If you own a website, you're already doing SEO. The e-commerce platform you choose, information architecture of your site, product marketing copy, meta data, and more all affect your organic listings in search engines from day one.
As you continue managing the site, you're constantly changing your search engine visibility, so it's important to know if things are on the right track. It takes a combination of several quantitative and qualitative measurements to get a good grasp on the state of your SEO.
- Rankings on a set of keywords used to be the method of choice for SEO measurement. If you want to rank for "tickets" and you move from the bottom of page one to the top of page one, then you've met a goal. However, this mindset is limited to the keywords you focus on -- users will come up with tons you didn't consider. Additionally, what you see in Google isn't necessarily what everyone else sees, due to several factors such as personalization and geography. Not to mention the fact that rankings don't equal clicks -- someone has to choose your listing over those around it.
- Natural search traffic is the next logical spot to consider. Pulling this data from your web analytics package will give you traffic trends, allowing you to compare them to SEO project dates. Assuming your numbers aren't inaccurate, a common problem, you also need to put these in context of the whole site.
- Percent share of total traffic helps with context. Perhaps traffic is down a little, but is the whole site down? It may be a seasonal issue or a brand issue reducing traffic.

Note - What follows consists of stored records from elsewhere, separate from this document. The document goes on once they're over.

First-principles data

At the LDA level, tetragonal In3NiSc4 [#123] (FM ordering) shows a DOS within ~0.4 eV of E_F of 0.809 states/eV per atom and a largest atomic spin magnetic moment of 0.000 μ_B.
At the r2SCAN level, tetragonal Ta5Zn3 [#140] (remark: doubtful: the average over energy may be far from the value at the Fermi level itself, and can even change the other way) shows a DOS within ~0.4 eV of E_F of 0.661 states/eV per atom.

C6N6NiPt (space group Fm-3m)
functional: DFT-r2SCAN
density: 2.42 g/cm³
energy above competing phases: 349 meV/atom
cohesive energy: 5.73 eV/atom

Ca7ZrIrZn (space group Cmcm)
functional: DFT-r2SCAN
density: 3.03 g/cm³
energy above competing phases: 14 meV/atom
cohesive energy: 3.12 eV/atom
states at Fermi level: 0.96 per eV per atom

GeHfTe (space group P4/nmm)
functional: r2SCAN+D4
density: 9.03 g/cm³
energy above competing phases: -30 meV/atom
states at Fermi level: 0.20 per eV per atom
experiment: density 9.88 g/cm³ (tetragonal, X-ray density)

Ge3STe5 (space group Cc)
functional: DFT-r2SCAN
density: 4.47 g/cm³
energy above competing phases: 20 meV/atom
cohesive energy: 2.96 eV/atom

Li2Ni19Si6O32 (space group C2/m)
functional: DFT-r2SCAN
density: 5.58 g/cm³
energy above competing phases: 15 meV/atom
cohesive energy: 5.35 eV/atom

Mg2Ti5N7 (space group C2/m)
functional: DFT-r2SCAN
density: 4.80 g/cm³
energy above competing phases: 0 meV/atom
cohesive energy: 6.05 eV/atom
states at Fermi level: 0.25 per eV per atom

Ba2Ge3O8 (space group P-3)
functional: DFT-r2SCAN
density: 5.08 g/cm³
energy above competing phases: 109 meV/atom
cohesive energy: 5.20 eV/atom

LiGa2Al4SnAs7 (space group R3m)
functional: DFT-r2SCAN
density: 4.22 g/cm³
energy above competing phases: 15 meV/atom
cohesive energy: 3.52 eV/atom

Simulation summary

We ran r²SCAN+rVV10 on orthorhombic NH$_{3}$BH$_{3}$ (space group Cmc2$_{1}$) and found that its electron density-of-states effective mass is 1.2 m_0, its N$_{c}$ at 300 K is 3.3e+19 cm⁻³, its E$_{CB2}$ − E$_{CB1}$ is 1.46 eV, its hole eff. mass is 2.3 m_0, its hole DOS effective mass is 2.5 m_0 and its effective DOS N$_{v}$ (T = 300 K) is 1e+20 cm⁻³.

We ran DFT (r2SCAN) on tetragonal Ba$_{2}$MgPt$_{3}$Ga$_{4}$ (space group P-4m2) and found that its electron occupation of the 4p subshell per gallium atom is 2.4 and its band center ε_4p − E$_{F}$ of occupied Ga states is -2.74 eV.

crystal, space group, case, theory, remark, result
Ba3ZnP2S, P4/mmm, "(110) surface, slab thickness = 13.2 Å", DFT (PBE), -, calculated minimum vertical band gap 0.482 eV
LiCuClBr, P3m1, -, DFT (PBEsol), -, ΔEf -1.0 eV/atom
Li4Zn4AsP3, P-43m, "tin-for-arsenic substitution, on 1 of 4 sublattice sites", PET-OMAD-S+D3(BJ) (machine-learned potential), -, substitution energy E_sub 2.1 eV
Li2TaNbO6, R-3, -, DFT (PBE), -, lowest q = 0 optical phonon frequency ν_opt (minus sign if imaginary) -113.8 cm^-1; ε∞ (isotropic average) 5.875; directionally averaged long-wavelength refractive index 2.424; optical birefringence (extraordinary minus ordinary) 0.113
Al2AsSb, R3m, "neutral missing aluminum atom (next to 3 As and 1 Sb), 28-atom simulation cell", DFT (r2SCAN), -, mean outward displacement of first-shell atoms from the defect site -0.107 Å; largest atomic shift in the host crystal 0.382 Å
monoclinic indium monoselenide, -, "atomically thin sheet, layer count 3", r2SCAN+D3(BJ), -, ionization potential (IP) 5.6 eV
MnFePtCo, P4mm, "(110) surface, slab thickness = 8.2 Å", DFT (PBE), -, calculated band gap 0.0 eV
NiCu5, P4/mmm, "(110) surface, slab thickness = 5.3 Å", rSCAN, doubtful, N(E) within ~0.2 eV of EF 0.454 states/eV per atom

- Some final metrics on traffic are often overlooked in SEO. What does your traffic do on your site? Take one look at the page and run away screaming? Or do they actually stick around and buy something? Ensuring people are landing on the right pages, targeting the right terms, and even creating compelling landing pages are part of SEO. Keep track of things like bounce rates, goal conversion rates, revenue, and orders sold for natural search. Ideally, you have attribution set up to have an idea of how natural search revenue fits in with other sources.

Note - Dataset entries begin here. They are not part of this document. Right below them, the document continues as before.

Calculated properties

Compound & Space group & Case & Method & Largest atomic spin magnetic moment [μB] \\
\hline
Sr2CuGe2O7 & P-421m & (100) surface, 4.1 Å film & DFT-PBEsol & 0.534 \\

Computed values

When NbRuNiAl in I-4m2 is calculated with HSE06 hybrid DFT (remark: doubtful: it includes the strain energy of another functional's geometry), the ΔH$_{f}$ is -0.58 eV per atom.
When CoNi4 in I4/m is calculated with r2SCAN meta-GGA, the ΔH$_{f}$ is 0.00 eV per atom.
We ran r²SCAN+rVV10 on ordered BiSe$_{1.75}$S$_{0.25}$ in Cm (remark: doubtful: it includes the strain energy of another functional's geometry) and found that its ΔH$_{f}$ is -0.36 eV per atom.
When HfP2O6F2 in P-3m1 is calculated with SevenNet-l3i5+D3(BJ) (machine-learned potential), the ΔH$_{f}$ is -2.81 eV per atom.
When HfZrSn in P-62m is calculated with TM (remark: doubtful: it includes the strain energy of another functional's geometry), the ΔH$_{f}$ is -0.56 eV per atom.
We ran PET-OMAD-S (machine-learned potential) on ordered Rb$_{0.2}$Na$_{0.8}$I in C2/m and found that its ΔH$_{f}$ is -1.41 eV per atom.
We ran HSE06 hybrid DFT on Sc$_{2}$MnRh$_{3}$ in Cmmm (remark: doubtful: it includes the strain energy of another functional's geometry) and found that its ΔH$_{f}$ is -1.07 eV per atom.
We ran r²SCAN+D3(BJ)+SOC on CdZn$_{4}$S$_{2}$Te$_{3}$ in R3m (remark: doubtful: it includes the strain energy of another functional's geometry) and found that its ΔH$_{f}$ is -0.65 eV per atom.
We ran rSCAN on BaSr$_{2}$CaO$_{4}$ in P4/mmm and found that its ΔH$_{f}$ is -2.92 eV per atom.
We ran MACE-MPA-0 (machine-learned potential) on CaSnCd$_{2}$O$_{4}$ in Pmm2 and found that its ΔH$_{f}$ is -1.62 eV per atom.
We ran HSE06 hybrid DFT on Zr$_{5}$AgSn$_{3}$ in P6$_{3}$/mcm and found that its ΔH$_{f}$ is -0.57 eV per atom.
When Ba$_{2}$ScBiO$_{2}$Te$_{3}$ in Cm is calculated with SevenNet-0 (machine-learned potential), the ΔH$_{f}$ is -1.78 eV per atom.
When WAlO4 in I41/a is calculated with DFT (PBEsol), the ΔH$_{f}$ is -2.46 eV per atom.
When La$_{7}$LuSi$_{8}$O$_{28}$ in P1 is calculated with r2SCAN meta-GGA, the ΔH$_{f}$ is -3.42 eV per atom.
When CaZnO$_{2}$ in Pnma is calculated with DFT (PBEsol), the ΔH$_{f}$ is -2.25 eV per atom.
We ran vdW-DF-C09 on Ti$_{2}$ZrMoSe$_{3}$S$_{5}$ in Cm (remark: doubtful: it includes the strain energy of another functional's geometry) and found that its ΔH$_{f}$ is -1.33 eV per atom.
We ran r²SCAN+SOC on Y$_{5}$Pd$_{4}$Ga in P4/mmm (remark: doubtful: it includes the strain energy of another functional's geometry) and found that its ΔH$_{f}$ is -0.87 eV per atom.
When Mg6Ir2Ag in P-3m1 is calculated with optB86b-vdW (remark: doubtful: it includes the strain energy of another functional's geometry), the ΔH$_{f}$ is -0.27 eV per atom.
We ran MACE-MPA-0+D3(BJ) (machine-learned potential) on Hf$_{2}$PtS$_{3}$Se$_{3}$ in Cm and found that its ΔH$_{f}$ is -1.07 eV per atom.
When K$_{2}$Rh$_{2}$Se$_{3}$S in Cm is calculated with LAK (remark: doubtful: it includes the strain energy of another functional's geometry), the ΔH$_{f}$ is -0.88 eV per atom.
When Sc$_{4}$VFe$_{3}$O$_{12}$ in P-1 is calculated with GAM (remark: doubtful: it includes the strain energy of another functional's geometry), the ΔH$_{f}$ is -2.08 eV per atom.
When AsP in C2/m is calculated with mBEEF (remark: doubtful: it includes the strain energy of another functional's geometry), the ΔH$_{f}$ is 0.12 eV per atom.
We ran HSE06 hybrid DFT on NaLuSe$_{2}$ in R-3m and found that its ΔH$_{f}$ is -1.88 eV per atom.
We ran r2SCAN meta-GGA on ZrTa$_{3}$W$_{8}$ in P3m1 and found that its ΔH$_{f}$ is 0.04 eV per atom.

crystal & space group & functional & remark & formation energy [eV/atom] \\
\hline
Mg₄Cu₃O₇ & No. 166 & r2SCAN & - & -1.9 \\
Cs₆OBr₄ & No. 167 & AM05 & doubtful: it includes the strain energy of another functional's geometry & -1.9 \\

GFN1-xTB (tight binding) run on Al4 As1 Ga4 P7 (No. 156), -1% uniaxial strain along [0001] finished: energy relative to the unstrained cell = 0.891 meV/atom, uniaxial stress, positive in tension = -1.268 GPa
DFT (PBEsol) run on lithium orthotantalate (Li3TaO4) (No. 31), -0.5% uniaxial strain along [001] (remark: doubtful) finished: hole mass (harmonic mean over directions) = 3.327 m_e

- Another number to consider is keyword exposure, or the total volume of unique natural search phrases driving traffic to your site. The higher your volume, the better you're capturing long-tail phrases and exposing your brand to a varied audience. You can also find this in your analytics reports.
- SEO is partly a function of public relations, where your brand needs to be well represented in search engines. Are your listings reflective of your brand message, or are they just a list of disjointed phrases? Better listings also mean higher CTRs.
- Your e-commerce team -- from copywriters, to merchandisers, to coders -- is always affecting your search engine standing. Making poor build decisions today may haunt you in expensive SEO fixes later. In that way, you need to also measure success by considering how well your e-commerce team is educated in SEO.
- Another set to consider are site-specific considerations, best determined by an SEO expert usually. How well indexed is your site? Are other sites linking to your site? These will help give you an idea of your site's success in reaching its potential.
Clearly, measuring SEO results is more difficult than building a single graph. Trending all of the above metrics will give you a much better picture of your natural search health than any one number. Additionally, keep tabs on qualitative objectives such as brand message, team education, and having a well-crawled and well-linked site.
Once you have your results, remember that SEO isn't like buying spots for a marketing campaign. It's much more like usability or accessibility in that it is a component of e-commerce. Paying close attention to results will keep long-term success possible.